There was even the fuzzy dog, prepared earlier, and indeed named Grizzly, with whom we could bound about in the fields of buttercups and watch the fire with at night.

And so it was. Under a dripping-full moon in June we packed our worldly possessions and prepared for the 45 minute walk to take residence in to our mud brick dream incubator. Said possessions amounted to a ragtag collection of clothing, two stems of psycho-active cactus and my collection of Vital Supplies for Ladies in Feral Environments, meticulously researched over years of survival in ruthless un-air-conditioned wilds from Africa to Antarctica.

We had three bags-full of dried beans, two frozen pizza bases, lentils and a pineapple. Scott would arrive with the luggage after he’d put the chickens to bed at our last house-sit and I would scout ahead, down one mountainside and up another, with the pineapple. It was the first and surprisingly most natural change of our mountain life – the sharing of tasks had radically altered between us from the start. Division of labour had devolved in micro-seconds through a century of chick-lib and was now unquestionably based on a body fat to muscle ratio which meant that Scott carried stuff  and I cooked.

Under the gorgeous glow of a late-in-the-day South American sun the pineapple and I set off for the little green dreamhouse, through the Wilco tree forest, passed the crumbly rural homes of what might be the last generations of traditional Ecuadorians, in their various states of tumbledown and charm, passed the old ladies beaming child-like smiles and waving from their sideways porches, the bent dogs, an occasional donkey, a squeaking piglet among the sugar cane and mountains: mountains brewing rainbows, mountains brewing dusky aromas, mountains in all directions.

The little gate creaked prettily and the fuzzy dog spun at my ankles as trumpets of orange flowers, all Van Gogh on the porch, heralded my arrival. It was my first time inside the cabin and I admired the neglected lawns, the wild-haired veggie patch completely feral and tangled by the unkempt fence. My heart filled with sweetness and there were no words for my joy as I admired the neglected gardens and the tiny little form of this shack of our own in the woods

An original, unrenovated Ecuadorian cottage, the little green house has a red tiled floor, thick handmade walls, high ceilings with a plywood roof, one bedroom, a bathroom with a vast cement bath and a tiny sink, a living room that opens into a kitchen and hosts a stone fireplace, two  wooden arm chairs, a writing desk, a gas burner, two sinks, a fridge, two buckets, two brooms, four plates, a wooden spoon, two new knives (Chinese) and a blender.
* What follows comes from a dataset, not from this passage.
According to r2SCAN, a-ITZO (In:Sn:Zn = 58:26:16) (remark: a learned potential made the glass) has a static relative permittivity ε_r of 16.0. At the r2SCAN level, a-SiON (37 at.% Si, 40.9 at.% O and 22 at.% N) (remark: a learned potential made the glass) shows a static relative permittivity ε_r of 5.48. According to r2SCAN, amorphous Al69Si31 oxide (remark: a learned potential made the glass) has a static relative permittivity ε_r of 7.80. At the r2SCAN level, amorphous Si65B35 oxynitride with 21% N (remark: a learned potential made the glass) shows a static relative permittivity ε_r of 4.40. At the r2SCAN level, amorphous aluminum magnesium oxide (Mg/(Al+Mg) = 0.49) (remark: a learned potential made the glass) shows a static relative permittivity ε_r of 9.17. At the r2SCAN level, amorphous Sn38In30Zn25W7 oxide (remark: a learned potential made the glass) shows a static relative permittivity ε_r of 15.2. At the r2SCAN level, a-SiBON (28.4 at.% Si, 6.7 at.% B, 61 at.% O and 3.9 at.% N) (remark: a learned potential made the glass) shows a static relative permittivity ε_r of 3.94. At the r2SCAN level, amorphous Hf59Ti31Si10 oxide (remark: a learned potential made the glass) shows a static relative permittivity ε_r of 19.0. At the r2SCAN level, amorphous tin indium aluminum gallium oxide (In/(Sn+In+Al+Ga) = 0.28, Al/(Sn+In+Al+Ga) = 0.25, Ga/(Sn+In+Al+Ga) = 0.07) (remark: a learned potential made the glass) shows a static relative permittivity ε_r of 14.0. According to r2SCAN, a-Te-Ge-Si (22 at.% Ge and 14 at.% Si, balance Te) (remark: a learned potential made the glass) has a static relative permittivity ε_r of 19.0. At the r2SCAN level, amorphous silicon aluminum phosphorus oxide (Al/(Si+Al+P) = 0.3, P/(Si+Al+P) = 0.09) (remark: a learned potential made the glass) shows a static relative permittivity ε_r of 4.78. According to r2SCAN, a-ITZO (In:Zn:Sn = 46:37:17) (remark: a learned potential made the glass) has a static relative permittivity ε_r of 14.3. At the r2SCAN level, a-Si₀.₅₅₁C₀.₄₄₉:H (11 at.% H, mass density 2.428 g cm⁻³) (remark: a learned potential made the glass) shows a static relative permittivity ε_r of 11.1. According to r2SCAN, amorphous tin aluminum indium oxide (Al/(Sn+Al+In) = 0.32, In/(Sn+Al+In) = 0.24) (remark: a learned potential made the glass) has a static relative permittivity ε_r of 13.7. According to r2SCAN, amorphous Al56Hf44 oxynitride with 40% N (remark: a learned potential made the glass) has a static relative permittivity ε_r of 15.2. At the r2SCAN level, a-SiCaON (35 at.% Si, 3.5 at.% Ca, 37.5 at.% O and 24 at.% N) (remark: a learned potential made the glass) shows a static relative permittivity ε_r of 6.31.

There are three wooden-shuttered glassless windows, two heavy wooden doors (each with two brass bolts and a deadlock), and three rooms in all, each painted with a fruit salad wash (one banana, one papaya and an apple). It is very sparsely furnished. I took in the actually manifested reality of my dream and had at least a full minute of blissful rapture before saying to myself something very much like, “hmmm, isn’t it a bit pokey in here?”

Out on the porch I tested the hammock and longed for Scott to arrive so he could boost up the bliss cliché with his reliable mid-West optimism. I swung nervously there while the fuzzy dog eyed me carefully and dozens of evil invisible biting flies attacked my ankles in the twilight. I swung under a flank of lovely eucalypts that told Australian poems and made me woozy for ‘home’. I swung under the ancient profiles of the high Andes around me as they peered out to space, and realised with a sinking feeling, that I was bored already.